Return the whole listing, keeping every character the same.

SOURCE MATERIAL:
■ ■ ■ ■ ■ ■ ■

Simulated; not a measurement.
{"formula": "SrZnF4", "space_group": "P2_1/c", "property": "spin–orbit splittings at the band edges", "method": {"name": "r²SCAN with spin–orbit coupling", "program": "dft", "known_error": "In our tests on 11 semiconductors with no atom heavier than tellurium, r²SCAN's split-off energies were typically 5% under the measured ones (in Carrier and Wei, arXiv:cond-mat/0403409), while its gaps are usually too narrow, and its spin splittings have had only one test against measurement (Sakano et al., arXiv:1205.3005)."}, "notes": ["The bands, and so the gap, were made self-consistent with spin–orbit coupling, with no atom moved.", "The crystal has an inversion, which with time reversal keeps every level twofold, so no band's spins are split.", "Coordinates of k are in the reciprocal axes of the conventional cell.", "The remaining notes are on the crystal's structure and ground state.", "The gap of a halide in r²SCAN is typically 25 to 35% too narrow, by our tests."], "caution": "The crystal's structure or ground state is in some doubt; see the notes after the results.", "structure": {"cell": {"a": 5.372, "b": 5.622, "c": 5.48, "beta": 94.97}, "sites": [["Sr", "2a", 0, 0, 0], ["Zn", "2d", 0.5, 0, 0.5], ["F", "4e", 0.1862, 0.1418, 0.3931], ["F", "4e", 0.3426, 0.7027, 0.2697]], "relaxed_in": "r²SCAN", "starting_structure": "a calculated one from the Alexandria database"}, "values": {"r²SCAN_gap_without_the_coupling_eV": 5.41, "r²SCAN_gap_with_the_coupling_eV": 5.4, "valence_top_at": "zone-boundary point k = (0.5, 0, 0)", "conduction_bottom_at": "Γ", "valence_spin_splitting_meV": 0, "valence_spin_splitting_coefficient_α_eV_Å": 0, "conduction_spin_splitting_meV": 0, "conduction_spin_splitting_coefficient_α_eV_Å": 0}, "ground_state": {"method": "r²SCAN", "program": "dft", "energy_above_hull_meV_per_atom": 52, "magnetic_order": "none"}, "notes_on_the_results": {"notes": ["Without the coupling, neither edge is a threefold level that lies clear of the other bands, so no split-off energy is given.", "The remaining notes are on the crystal's structure and ground state.", "Another structure of this formula, one built by analogy with a form of BaZnF₄, in space group Cmc2_1, lies 37 meV per atom below the crystal.", "Another structure of this formula, a measured one (COD 1529059) in space group I4_1/a, lies 35 meV per atom below the crystal."]}, "run_times": {"this_property": ["r²SCAN+SOC single point with band energies (12 atoms, 54 k-points, with a search for the band edges over many further k-points): 13 s on 16 vCPUs (Intel Xeon)."]}}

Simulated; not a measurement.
{"formula": "La3Zn2Sb3O14", "space_group": "R-3m", "property": "effective masses", "method": {"name": "r²SCAN without spin–orbit coupling or phonons, as the bare bands' conductivity masses, averaged over each edge's carriers at 300 K", "program": "The DFT code and BoltzTraP2 26.3.1", "known_error": "In our tests against HSE06 with spin–orbit coupling, r²SCAN's mean masses were 8% off for the electrons of 12 semiconductors and 13% off for the holes of nine, which were mostly too light."}, "notes": ["A carrier's mass is the harmonic mean over directions.", "The distance to the next band is the least at one k-point, among the states within 0.1 eV of the edge.", "The remaining notes are on the crystal's structure and ground state.", "The gap in r²SCAN is typically 20 to 30% too narrow, by our tests."], "values": {"electron_mass_mₑ": 0.39, "electron_masses_by_direction_mₑ": {"in the ab plane": 0.38, "along c": 0.42}, "electron_density_of_states_mass_mₑ": 0.38, "effective_density_of_conduction_states_at_300_K_per_cm3": 6e+18, "conduction_bottom_at": "Γ", "distance_to_the_next_conduction_band_eV": 1.1, "hole_mass_mₑ": 1.7, "hole_masses_by_direction_mₑ": {"in the ab plane": 2.2, "along c": 1.1}, "hole_density_of_states_mass_mₑ": 3.3, "effective_density_of_valence_states_at_300_K_per_cm3": 1.5e+20, "valence_top_at": "Γ", "distance_to_the_next_valence_band_eV": 0.0}, "structure": {"cell": {"a": 7.55, "c": 17.551}, "sites": [["La", "9d", 0.5, 0, 0.5], ["Zn", "3a", 0, 0, 0], ["Zn", "3b", 0, 0, 0.5], ["Sb", "9e", 0.5, 0, 0], ["O", "6c", 0, 0, 0.1073], ["O", "18h", 0.1296, 0.8704, 0.6871], ["O", "18h", 0.1442, 0.8558, 0.4428]], "relaxed_in": "r²SCAN", "starting_structure": "a guess, made by putting other elements into another crystal's structure, and relaxing or resizing it with learned potentials"}, "ground_state": {"method": "r²SCAN", "program": "dft", "energy_above_hull_meV_per_atom": 0, "magnetic_order": "none"}, "notes_on_the_results": {"notes": ["Two bands meet at the valence top."]}, "run_times": {"this_property": ["r²SCAN single point with band energies, 6 runs (22 atoms, 50 k-points): from 9 s (bands at 32 k-points) to 41 s (bands at 320 k-points) on 16 vCPUs (AMD EPYC), summing to 2.4 min.", "BoltzTraP2, band interpolation and Boltzmann transport (22 atoms, 3 bands, 505 irreducible k-points): 14 s on 4 vCPUs (AMD EPYC).", "Together these used 39 vCPU-minutes."]}}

■ ■ ■ ■ ■ ■ ■

RESPONSE BOX:
Simulated; not a measurement.
{"formula": "SrZnF4", "space_group": "P2_1/c", "property": "spin–orbit splittings at the band edges", "method": {"name": "r²SCAN with spin–orbit coupling", "program": "dft", "known_error": "In our tests on 11 semiconductors with no atom heavier than tellurium, r²SCAN's split-off energies were typically 5% under the measured ones (in Carrier and Wei, arXiv:cond-mat/0403409), while its gaps are usually too narrow, and its spin splittings have had only one test against measurement (Sakano et al., arXiv:1205.3005)."}, "notes": ["The bands, and so the gap, were made self-consistent with spin–orbit coupling, with no atom moved.", "The crystal has an inversion, which with time reversal keeps every level twofold, so no band's spins are split.", "Coordinates of k are in the reciprocal axes of the conventional cell.", "The remaining notes are on the crystal's structure and ground state.", "The gap of a halide in r²SCAN is typically 25 to 35% too narrow, by our tests."], "caution": "The crystal's structure or ground state is in some doubt; see the notes after the results.", "structure": {"cell": {"a": 5.372, "b": 5.622, "c": 5.48, "beta": 94.97}, "sites": [["Sr", "2a", 0, 0, 0], ["Zn", "2d", 0.5, 0, 0.5], ["F", "4e", 0.1862, 0.1418, 0.3931], ["F", "4e", 0.3426, 0.7027, 0.2697]], "relaxed_in": "r²SCAN", "starting_structure": "a calculated one from the Alexandria database"}, "values": {"r²SCAN_gap_without_the_coupling_eV": 5.41, "r²SCAN_gap_with_the_coupling_eV": 5.4, "valence_top_at": "zone-boundary point k = (0.5, 0, 0)", "conduction_bottom_at": "Γ", "valence_spin_splitting_meV": 0, "valence_spin_splitting_coefficient_α_eV_Å": 0, "conduction_spin_splitting_meV": 0, "conduction_spin_splitting_coefficient_α_eV_Å": 0}, "ground_state": {"method": "r²SCAN", "program": "dft", "energy_above_hull_meV_per_atom": 52, "magnetic_order": "none"}, "notes_on_the_results": {"notes": ["Without the coupling, neither edge is a threefold level that lies clear of the other bands, so no split-off energy is given.", "The remaining notes are on the crystal's structure and ground state.", "Another structure of this formula, one built by analogy with a form of BaZnF₄, in space group Cmc2_1, lies 37 meV per atom below the crystal.", "Another structure of this formula, a measured one (COD 1529059) in space group I4_1/a, lies 35 meV per atom below the crystal."]}, "run_times": {"this_property": ["r²SCAN+SOC single point with band energies (12 atoms, 54 k-points, with a search for the band edges over many further k-points): 13 s on 16 vCPUs (Intel Xeon)."]}}

Simulated; not a measurement.
{"formula": "La3Zn2Sb3O14", "space_group": "R-3m", "property": "effective masses", "method": {"name": "r²SCAN without spin–orbit coupling or phonons, as the bare bands' conductivity masses, averaged over each edge's carriers at 300 K", "program": "The DFT code and BoltzTraP2 26.3.1", "known_error": "In our tests against HSE06 with spin–orbit coupling, r²SCAN's mean masses were 8% off for the electrons of 12 semiconductors and 13% off for the holes of nine, which were mostly too light."}, "notes": ["A carrier's mass is the harmonic mean over directions.", "The distance to the next band is the least at one k-point, among the states within 0.1 eV of the edge.", "The remaining notes are on the crystal's structure and ground state.", "The gap in r²SCAN is typically 20 to 30% too narrow, by our tests."], "values": {"electron_mass_mₑ": 0.39, "electron_masses_by_direction_mₑ": {"in the ab plane": 0.38, "along c": 0.42}, "electron_density_of_states_mass_mₑ": 0.38, "effective_density_of_conduction_states_at_300_K_per_cm3": 6e+18, "conduction_bottom_at": "Γ", "distance_to_the_next_conduction_band_eV": 1.1, "hole_mass_mₑ": 1.7, "hole_masses_by_direction_mₑ": {"in the ab plane": 2.2, "along c": 1.1}, "hole_density_of_states_mass_mₑ": 3.3, "effective_density_of_valence_states_at_300_K_per_cm3": 1.5e+20, "valence_top_at": "Γ", "distance_to_the_next_valence_band_eV": 0.0}, "structure": {"cell": {"a": 7.55, "c": 17.551}, "sites": [["La", "9d", 0.5, 0, 0.5], ["Zn", "3a", 0, 0, 0], ["Zn", "3b", 0, 0, 0.5], ["Sb", "9e", 0.5, 0, 0], ["O", "6c", 0, 0, 0.1073], ["O", "18h", 0.1296, 0.8704, 0.6871], ["O", "18h", 0.1442, 0.8558, 0.4428]], "relaxed_in": "r²SCAN", "starting_structure": "a guess, made by putting other elements into another crystal's structure, and relaxing or resizing it with learned potentials"}, "ground_state": {"method": "r²SCAN", "program": "dft", "energy_above_hull_meV_per_atom": 0, "magnetic_order": "none"}, "notes_on_the_results": {"notes": ["Two bands meet at the valence top."]}, "run_times": {"this_property": ["r²SCAN single point with band energies, 6 runs (22 atoms, 50 k-points): from 9 s (bands at 32 k-points) to 41 s (bands at 320 k-points) on 16 vCPUs (AMD EPYC), summing to 2.4 min.", "BoltzTraP2, band interpolation and Boltzmann transport (22 atoms, 3 bands, 505 irreducible k-points): 14 s on 4 vCPUs (AMD EPYC).", "Together these used 39 vCPU-minutes."]}}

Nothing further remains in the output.